American Ethnological Society
Oral Presentation Session
This paper draws on fieldwork conducted in Dubai, United Arab Emirates (UAE) to analyze ‘expatriate’ as a category. The UAE’s population is largely comprised of foreign workers, with approximately 15% of the population holding Emirati citizenship. While conducting fieldwork in Dubai between 2015-2017, many of my interlocutors were expatriates, even though some were born and raised in the UAE. Because the UAE severely restricts citizenship transmission and does not offer a process for naturalization, people who have lived in the country for decades often hold foreign passports and their presence in the country is contingent on continued employment to secure them a residency visa. This paper offers two connected arguments: first, the term “expat” often operates as a racial category. Amongst my interlocutors, workers originating from Europe, the US, or Australia were labeled “expats” while low-wage manual workers from South Asia were termed “migrant workers.” These distinctions immediately racialized and classed individuals. These terms obscure the shared motivations behind migration to formulate social hierarchies and assert privilege.
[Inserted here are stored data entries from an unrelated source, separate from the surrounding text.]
Computed values

At the r2SCAN+D3(BJ) level, a neutral O interstitial in La12InSn3 (P4/mmm) (32-atom cell) shows a density of states within about 0.4 eV of the Fermi level of 1.115 states/eV per atom.
According to r2SCAN-L, Mg_Ti^× in Mg-Ti-Zn compound MgTiZn6 (P4/mmm) (periodic cell with 32 atoms) has a density of states within about 0.4 eV of the Fermi level of 0.449 states/eV per atom.
According to rVV10, Al_Cd in platinum cadmium phosphide (Pt5CdP) (P4/mmm) (site fraction 1/4) has a density of states within about 0.4 eV of the Fermi level of 0.422 states/eV per atom.
According to optB86b-vdW, the Sr-Ti-Ir compound SrTiIr (P4/nmm) has a density of states within about 0.4 eV of the Fermi level of 0.909 states/eV per atom.
At the r²SCAN level, BaPd5Au7 (Imm2) shows a density of states within about 0.4 eV of the Fermi level of 0.458 states/eV per atom.
According to r²SCAN, the Y-Au-Bi compound YAuBi2 (C2/m) has a density of states within about 0.4 eV of the Fermi level of 0.388 states/eV per atom.
At the PBEsol level, V_Zr^× (3-fold site) in zirconium zinc oxide (Zr4ZnO2) (P21/m) (periodic cell with 28 atoms) shows a density of states within about 0.4 eV of the Fermi level of 0.475 states/eV per atom.
At the TASK level, the La-Pd-Ga-Al compound LaPdGa2Al4 (P4/mmm) shows a density of states within about 0.4 eV of the Fermi level of 0.195 states/eV per atom.
At the SOGGA level, Cd substituting for Nb (site 2 of 2) in monoclinic NbTe2 (C2/m) (1 in 9) shows a density of states within about 0.4 eV of the Fermi level of 0.543 states/eV per atom.
At the r²SCAN level, Mo_Ta in Ti-Ta-Nb-Rh compound TiTaNbRh (F-43m) (site fraction 1/8) shows a density of states within about 0.4 eV of the Fermi level of 0.817 states/eV per atom.
According to HISS, a neutral La-on-Ru antisite (7-fold site) in La8Ru3Pt2 (P-1) (26-atom cell) has a density of states within about 0.4 eV of the Fermi level of 0.667 states/eV per atom.
At the mBEEF level, Cu_Co in Fe-Co compound Fe5Co (P4/mmm) (site fraction 1/4) shows a density of states within about 0.4 eV of the Fermi level of 0.686 states/eV per atom, a spin polarisation near the Fermi level of -35.35 %, a net spin moment of the cell of 57.24 μB and a largest spin moment on one atom of 2.753 μB.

Secondly, this paper addresses how Western expats in the UAE leveraged educational capital and work experience in Anglo countries to claim professionalism and expertise and to justify their presence, building on a legacy of colonial intervention (or its adjacencies, such as the Trucial States Protectorate). The paper concludes by offering a reflection on the uncomfortable proximity of foreign researchers to such categories of expatriates, professionalism, and expertise.